What is expected
According to the text on the origin and makeup of the Universe, what name is given to the unknown form that most of the matter in the Universe is in?

Extract
::::

Theme 4 - How did the Universe originate and what is it made of?

Since antiquity, the Earth's inhabitants have observed the sky with curiosity and perspicacity, taking advantage of technological progress to help understand what the Universe is made of. Our present knowledge is the result of centuries of continuous cross-fertilisation between astronomical observations and theoretical constructions.

Successive steps have taken mankind closer and closer to comprehending the complexity, origin and evolution of the Universe: by recognising that we live in a planetary system and that the Earth is orbiting the Sun; by establishing that the Sun is embedded in a spiral galaxy, far from its centre; by demonstrating that the Universe is expanding and later discovering that this expansion is accelerating; and realising from dynamic evidence that most of the matter in the Universe is in an unknown form, called dark matter.

::::

Excerpted records
Computed values

- amorphous indium gallium zinc oxide with an atomic ratio of In:Ga:Zn = 4:2:3, In atom (bonded to 6 O at 2.08 to 2.24 Å), defect-free, quenched sample 5: r2SCAN with semicore states (remark: such values missed their lab check, which had only other elements; a learned potential made the glass) C_Q (e²qQ/h) of ¹¹⁵In -243 MHz
- Ir_5 on the α-cristobalite SiO2(101) surface, surface F concentration 4.9 nm⁻², unreacted with the surface: rev-vdW-DF2 (remark: the same calculation in r2SCAN+rVV10 missed its lab check; a lower flat form between the capping groups may have been missed; the flat form may be barely stable, or a saddle; the flat form isn't level) energy of the heaped or upright form less the flat-lying form -1.05 eV
- Cu2O(100) slab with 5.6 bridge-bonded OH per nm² (native Cu oxide model), reaction O-H* + Ru(tmm)(CO)3 → O-Ru(CO)3(tmm·H)* (Ru(tmm)(CO)3 = tricarbonyl(trimethylenemethane)ruthenium), 1.43 nm² cell, gas at 10 Pa: transition-state theory on rev-vdW-DF2//r2SCAN+rVV10 (remark: this method missed its lab check on sticking probabilities; with estimated vibrations) Arrhenius activation energy of the reaction from the adsorbed state at 250 °C 0.91 eV, log10 of the forward rate constant from the adsorbed state (s⁻¹) at 250 °C 3.5, lg(k_rev/s⁻¹), T = 250 °C 7.5, log10 of the forward rate per site in s⁻¹ at 250 °C, ignoring the reverse reaction -4.9
- TiF2 on (131)-oriented C54 TiSi2 with a mixed Si/Ti terminating layer (crystal axes chosen so that a < b < c): rev-vdW-DF2 d_min(Ti–Si), adsorbate Ti to surface Si 2.50 Å, minimum Ti-Ti bond length between adsorbate and surface 2.85 Å, d_min(F–Ti), adsorbate F to surface Ti 2.03 Å, longest Ti–F bond in the adsorbed species 1.96 Å
- product complex of the gas-phase reaction Hf(N(CH3)2)3Cp + SiH(NH2)3 → HfH(N(CH3)2)2Cp + Si(NH2)3(N(CH3)2), singlet; second reactant: a molecular model of a hydride on nitride; surface modeled: silicon nitride: r2SCAN-D4//ωB97X-D3(BJ) (remark: not checked against measurements) enthalpy relative to the separated reactants at 298 K -16.7 kJ mol⁻¹
- the reaction cyclo[CH2CH2CH2CH2CH2]* → cyclo[CH2CH2CH2CH2CH]* + H* on Si-terminated tetragonal MoSi2(112): optB88-vdW//rev-vdW-DF2 (remark: the same calculation in rev-vdW-DF2 missed its lab check) forward activation barrier from the adsorbed reactant 1.36 eV, transition-state energy relative to the gas-phase reactant 0.84 eV
- gas-phase reaction Cr(CO)5(SMe2) → Cr(CO)5 + Me2S: a collision-limit estimate on PBE0-D3(BJ) (remark: not checked against measurements) upper-bound log10 k(p→∞) at 200 °C, with k in s⁻¹ 2.9, upper-bound log10 k(p→∞) at 300 °C, with k in s⁻¹ 5.7, upper-bound log10 k(p→∞) at 400 °C, with k in s⁻¹ 7.6
- bare W(110), butanethiol adsorbed, 1.13 nm² cell: r2SCAN+rVV10 Δμ per cell on adsorption (positive for positive end outward) 0.64 e Å, work function change ΔΦ on adsorption -1.04 eV, zero-point energy (ZPE) contribution to the adsorption energy 0.03 eV, harmonic-limit adsorption entropy at 250 °C, 1 bar -194 J/(mol K)
- gas-phase dissociation toluene → CH2Ph + H: r2SCAN-D4//ωB97X-D3(BJ) (remark: not checked against measurements) bond strength (BDE, 0 K) 3.58 eV
- gaseous AsHF, name: fluorohydridoarsenic: ωB97M-V//ωB97X-D3(BJ) ΔE_relax (cation, neutral geometry → cation geometry) -0.10 eV, ΔE_relax (anion, neutral geometry → anion geometry) -0.11 eV
- H atom loss from gaseous MoH6 to form MoH5: B2GP-PLYP-D3(BJ)//ωB97X-D3(BJ) (remark: not checked against measurements) bond strength (BDE, 0 K) 2.55 eV
- cubic Y2O3 in Ia-3, Hf(Y), in its lowest form at each charge: r2SCAN meta-GGA (remark: not checked against measurements) relaxation volume ΔV_rel of the 0 charge state -5.3 Å3
- amorphous In-Ga-Zn oxide (In:Ga:Zn = 10:1:1), O atom (neighbours In at 2.22 Å (which has 4 O), In at 2.23 Å (5 O), In at 2.28 Å (5 O), In at 2.48 Å (6 O); 2.76 Å from the defect) at an O vacancy holding one H (charge 0; as H on metal; the missing O was bonded to 4 In; nearest metals In at 1.9 Å, In at 2.3 Å, Zn at 2.6 Å, In at 2.8 Å and In at 2.9 Å): LAK on r2SCAN geometries (remark: a learned potential made the glass; it may ionize in a larger cell; this form is never the stable one in HSE06) local s spin magnetization inside the PAW sphere 0.006 electrons, atomic p spin population (PAW sphere) 0.083 electrons
- WC in P-6m2, Mg solute, rich limits set by the pure elements or spontaneous vacancies, ignoring other compounds: r2SCAN meta-GGA (remark: not checked against measurements) activation energy for interstitial diffusion at equilibrium under W-rich conditions, referenced to the most stable site 7.97 eV, activation energy for interstitial diffusion at equilibrium under C-rich conditions, referenced to the most stable site 8.43 eV
- O vacancy in the vicinity of the a-InGa3Zn2O8/a-HfO2 interface, 0.7 Å into the amorphous InGa3Zn2O8 from interface 1, total charge 0, reaction: the O vacancy + H2 → 2 H on its cations: HSE06 hybrid DFT (remark: one path at one site in one model; an end point may not be fully relaxed; may include a change elsewhere in the stack; not checked against measurements) ΔE‡ (forward) 1.44 eV
- AlH(N(CH3)3)(ads) → AlH(ads) + N(CH3)3(ads) on CoAl(110) (Al/Co-terminated): RPBE//rev-vdW-DF2 (remark: further bonds break past the saddle) forward activation barrier from the adsorbed reactant 1.15 eV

::::

Exercise response
Dark matter.